Average purchase price tops $700k
housing market
Posted at 5:32 PM, Apr 07, 2022
and last updated 2022-04-07 20:53:36-04

DENVER — Achieving the American dream isn’t getting any easier, especially in Colorado.

“I have been on Zillow for months and months and months,” said first-time homebuyer Olivia Reed. “It can be really intimidating to see numbers this high.”

But here's some good news — for buyers like Reed, persistence can and does pay off.

"Our offer was accepted,” Reed said. “With so many homes listed for "X" amount of money, but then you see them going for well-above asking price, you kind of have to figure out what is a realistic price point to start looking at, and then how do you make a competitive offer from that price?"

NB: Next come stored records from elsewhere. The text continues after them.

Relaxed structures from a DFT study of Zn at the Σ3 (111)[1-10] symmetric tilt grain boundary in bcc Mo

They can include metastable forms and reference structures, such as a clean host or a free molecule. Learned potentials proposed many of the starting structures, and made any amorphous part.

A bicrystal and its third vector (Mo119Zn), relaxed in r2SCAN:
120
Lattice="8.9117 0 -0.0011 4.4559 7.7178 -0.0011 -0.0033 -0.0022 27.7479" pbc="T T T"
Mo 7.802 1.927 -0.002
Mo 5.574 5.783 -0.003
Mo 0.941 0.735 1.215
Mo 5.397 0.741 1.218
Mo 3.163 4.597 1.22
Mo 7.619 4.59 1.218
Mo 5.403 3.305 1.91
Mo 9.859 3.302 1.899
Mo 7.633 7.162 1.894
Mo 12.089 7.164 1.899
Mo 3.163 2.024 2.846
Mo 7.625 2.021 2.849
Mo 5.391 5.884 2.846
Mo 9.846 5.884 2.849
Mo 0.95 0.73 3.785
Mo 5.404 0.727 3.783
Mo 3.174 4.591 3.785
Mo 7.635 4.592 3.783
Mo 5.394 3.309 4.673
Mo 9.85 3.311 4.676
Mo 7.62 7.169 4.676
Mo 12.076 7.167 4.676
Mo 3.167 2.024 5.579
Mo 7.619 2.024 5.576
Mo 5.393 5.88 5.579
Mo 9.849 5.882 5.581
Mo 0.937 0.737 6.493
Mo 5.396 0.73 6.497
Mo 3.165 4.596 6.496
Mo 7.628 4.596 6.497
Mo 5.396 3.308 7.389
Mo 9.847 3.303 7.411
Mo 7.619 7.17 7.408
Mo 12.082 7.173 7.411
Mo 3.157 2.016 8.321
Mo 7.63 2.018 8.323
Mo 5.396 5.893 8.321
Mo 9.849 5.882 8.339
Mo 5.388 0.734 9.224
Mo 3.161 4.598 9.223
Mo 7.621 4.602 9.224
Mo 0.941 0.735 9.261
Mo 5.395 3.309 10.017
Mo 9.859 3.288 10.122
Mo 7.615 7.173 10.122
Mo 12.101 7.172 10.122
Mo 9.847 5.884 11.03
Mo 7.588 2.042 11.07
Mo 3.204 2.051 11.091
Mo 5.388 5.835 11.09
Mo 5.393 0.712 12.005
Mo 3.154 4.602 12.016
Mo 7.644 4.609 12.003
Mo 0.951 0.73 12.053
Zn 5.408 3.303 12.525
Mo 9.84 3.334 12.683
Mo 7.629 7.164 12.693
Mo 12.052 7.164 12.683
Mo 3.375 1.94 13.902
Mo 7.802 1.924 13.88
Mo 5.575 5.75 13.901
Mo 10.016 5.79 13.885
Mo 5.708 3.136 14.966
Mo 10.227 3.099 15.08
Mo 7.96 6.982 15.094
Mo 12.456 6.961 15.08
Mo 5.741 0.567 15.726
Mo 7.95 4.393 15.725
Mo 1.276 0.55 15.784
Mo 3.51 4.406 15.791
Mo 3.53 1.828 16.714
Mo 7.959 1.837 16.686
Mo 5.752 5.678 16.714
Mo 10.205 5.686 16.708
Mo 5.738 3.119 17.616
Mo 10.182 3.122 17.648
Mo 7.962 6.981 17.648
Mo 12.414 6.987 17.648
Mo 1.284 0.546 18.535
Mo 5.751 0.547 18.531
Mo 3.523 4.399 18.535
Mo 7.973 4.395 18.531
Mo 3.519 1.834 19.428
Mo 7.966 1.833 19.429
Mo 5.742 5.684 19.428
Mo 10.198 5.69 19.429
Mo 5.742 3.117 20.349
Mo 10.202 3.116 20.356
Mo 7.972 6.975 20.352
Mo 12.428 6.973 20.356
Mo 1.288 0.543 21.265
Mo 5.741 0.542 21.261
Mo 3.512 4.405 21.265
Mo 7.972 4.405 21.261
Mo 3.518 1.827 22.185
Mo 7.973 1.829 22.183
Mo 5.747 5.688 22.185
Mo 10.201 5.688 22.185
Mo 5.747 3.114 23.077
Mo 10.202 3.113 23.084
Mo 7.975 6.973 23.083
Mo 12.431 6.975 23.084
Mo 1.28 0.547 23.975
Mo 5.736 0.549 23.977
Mo 3.51 4.405 23.976
Mo 7.963 4.405 23.977
Mo 3.519 1.828 24.909
Mo 7.972 1.829 24.909
Mo 5.747 5.687 24.909
Mo 10.204 5.686 24.905
Mo 5.732 3.123 25.856
Mo 10.187 3.124 25.852
Mo 7.958 6.982 25.854
Mo 12.414 6.981 25.852
Mo 1.286 0.544 26.552
Mo 5.745 0.538 26.555
Mo 3.518 4.401 26.557
Mo 7.977 4.404 26.554
Mo 3.346 1.926 27.745
Mo 10.028 5.783 27.742

A bicrystal and its third vector (Mo59Zn), relaxed in r2SCAN:
60
Lattice="4.4559 0 0.0024 0 7.7178 0.0033 0.0151 0.0118 27.6946" pbc="T T T"
Mo 3.343 1.931 0.003
Mo 1.115 5.789 0.001
Mo 1.124 0.859 1.201
Mo 3.353 4.719 1.209
Mo 1.124 3.41 1.904
Mo 3.352 7.273 1.904
Mo 3.352 2.145 2.843
Mo 1.124 6.006 2.84
Mo 1.124 0.845 3.781
Mo 3.351 4.708 3.779
Mo 1.124 3.432 4.67
Mo 3.352 7.288 4.672
Mo 3.352 2.145 5.577
Mo 1.124 6 5.582
Mo 1.124 0.849 6.491
Mo 3.352 4.714 6.494
Mo 1.124 3.417 7.389
Mo 3.352 7.299 7.409
Mo 3.352 2.129 8.314
Mo 1.124 6.006 8.326
Mo 3.351 4.724 9.213
Mo 1.124 0.845 9.258
Mo 1.124 3.422 10.023
Mo 3.352 7.265 10.107
Mo 3.352 2.209 11.091
Mo 1.123 5.942 11.089
Mo 1.124 0.817 11.981
Mo 3.351 4.796 12.172
Zn 1.123 3.372 12.506
Mo 3.35 7.325 12.656
Mo 3.362 1.958 13.862
Mo 1.131 5.733 13.903
Mo 1.137 3.068 14.941
Mo 3.368 6.834 15.027
Mo 1.139 0.503 15.673
Mo 3.365 4.299 15.748
Mo 3.366 1.737 16.634
Mo 1.139 5.597 16.671
Mo 1.138 3.029 17.582
Mo 3.366 6.907 17.595
Mo 1.138 0.462 18.48
Mo 3.366 4.302 18.488
Mo 3.366 1.747 19.378
Mo 1.138 5.6 19.377
Mo 1.137 3.033 20.299
Mo 3.366 6.885 20.299
Mo 1.137 0.455 21.213
Mo 3.365 4.321 21.215
Mo 3.365 1.741 22.131
Mo 1.137 5.602 22.132
Mo 1.137 3.026 23.025
Mo 3.365 6.888 23.029
Mo 1.137 0.471 23.923
Mo 3.365 4.327 23.924
Mo 3.365 1.741 24.859
Mo 1.137 5.598 24.855
Mo 1.137 3.042 25.808
Mo 3.366 6.9 25.806
Mo 1.137 0.457 26.489
Mo 3.365 4.317 26.496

The numbers continue to be completely mind-boggling.

According the Denver Metro Association of Realtors (DMAR), the average home is staying on the market for just four days. The month of March saw appreciation at a staggering 9 percent, and the average purchase price is now $705,000.

“This neighborhood is called Dream House Acres,” said realtor Joy Dysart with HomeSmart. “Pretty catchy name."

Dysart listed a house here two-and-a-half weeks ago.

“It was on the market for $580,000,” Dysart said. “We basically had 60 showings, 13 offers, and we chose the best offer of that. We got an offer for $680,500. That was $100,500 over ask and the seller's got a post-occupancy of 30 days. Is that amazing?"

Amazing to some, deflating to others.

Experts say buyers far outweigh inventory in metro-Denver, and there are also investors in the market, both local and out-of-state, who are hard to beat because they offer cash and a quick close.

“Of the 13 offers, five were investors,” Dysart said. “A lot are from Denver, some are from California."

Dysart and others say the key to breaking into this market may be pooling resources and buying with a trusted roommate or friend.

“Two guys, two girls, roommate situations, whatever works,” Dysart said. “They have been doing that for years, but we're just seeing more of it now."

Reed is buying with her boyfriend. If it was just her income, it would be more challenging.

“Oh, absolutely,” Reed said. “I couldn't. It wouldn’t have been possible."

She and her boyfriend are now under contract and closing at the end of this month.

“I'm excited, but you know, I'm waiting for the closing date to come," Reed said.

For some perspective, the housing market in metro Denver has become so competitive, an economist with Zillow says you have to treat finding a home like a second job.

“That means every weekend, really, someone who's in the house hunt right now needs to go out there, tour a fresh crop of homes, probably pre-inspect them so that they're in a position to waive that inspection contingency, and then cross their fingers and hope their offer gets accepted,” said Jeff Tucker with Zillow. “It's tiring. It's hard work.”

“Once you’re in it, it’s hard not to be emotional,” Reed said. “For me, a non-negotiable at first was having two bathrooms, but as we got into the market a little bit, you have to compromise. We got a garage, we have a really nice backyard, so I’ll learn to live with one bathroom.”